Vertex-transitive nut graph order-degree existence problem
Ivan Damnjanović
TL;DR
The paper resolves the vertex-transitive nut graph order–degree existence problem by proving that for every admissible pair $(n,d)$—namely $n$ and $d$ both even with at least one divisible by four, and with $d \ge 4$ and $n \ge d+4$ (and the variant $d \equiv 2 \pmod 4$, $n$ divisible by $4$, $n \ge d+6$)—there exists a $d$-regular vertex-transitive nut graph of order $n$, and in fact a $d$-regular Cayley nut graph of order $n$. The authors realize sufficiency via explicit Cayley constructions on dihedral groups, aided by four auxiliary polynomial families $Q_t(x)$, $R_t(x)$, $S_t(x)$, and $T_t(x)$ to certify the absence of problematic cyclotomic roots, with extensive computer-assisted verification for small cases.

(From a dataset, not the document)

First-principles data

[GGA-PBEsol] (110)-oriented monoclinic Ca2Nb2O7 surface (C2/m), 5.5 Å thin film: E_vac − E_VBM = 6.90 eV
[r²SCAN] (10-10)-oriented hexagonal Cd3SSe2 surface (P6_3mc), 11.0 Å thin film: E_vac − E_VBM = 5.96 eV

This yields an exact characterization of attainable orders for vertex-transitive (and Cayley) nut graphs and implies sharp, constructive results for the circulant/bicirculant subfamilies. The methods combine group-theoretic Cayley constructions, cyclotomic-divisibility arguments, and computational checks, providing a robust framework for future exploration of bicirculant and non-Cayley vertex-transitive nut graphs.
Abstract
A nut graph is a nontrivial simple graph whose adjacency matrix has a simple eigenvalue zero such that the corresponding eigenvector has no zero entries. It is known that the order $n$ and degree $d$ of a vertex-transitive nut graph satisfy $4 \mid d$, $d \ge 4$, $2 \mid n$ and $n \ge d + 4$; or $d \equiv 2 \pmod 4$, $d \ge 6$, $4 \mid n$ and $n \ge d + 6$. Here, we prove that for each such $n$ and $d$, there exists a $d$-regular Cayley nut graph of order $n$. As a direct consequence, we obtain all the pairs $(n, d)$ for which there is a $d$-regular vertex-transitive (resp. Cayley) nut graph of order $n$.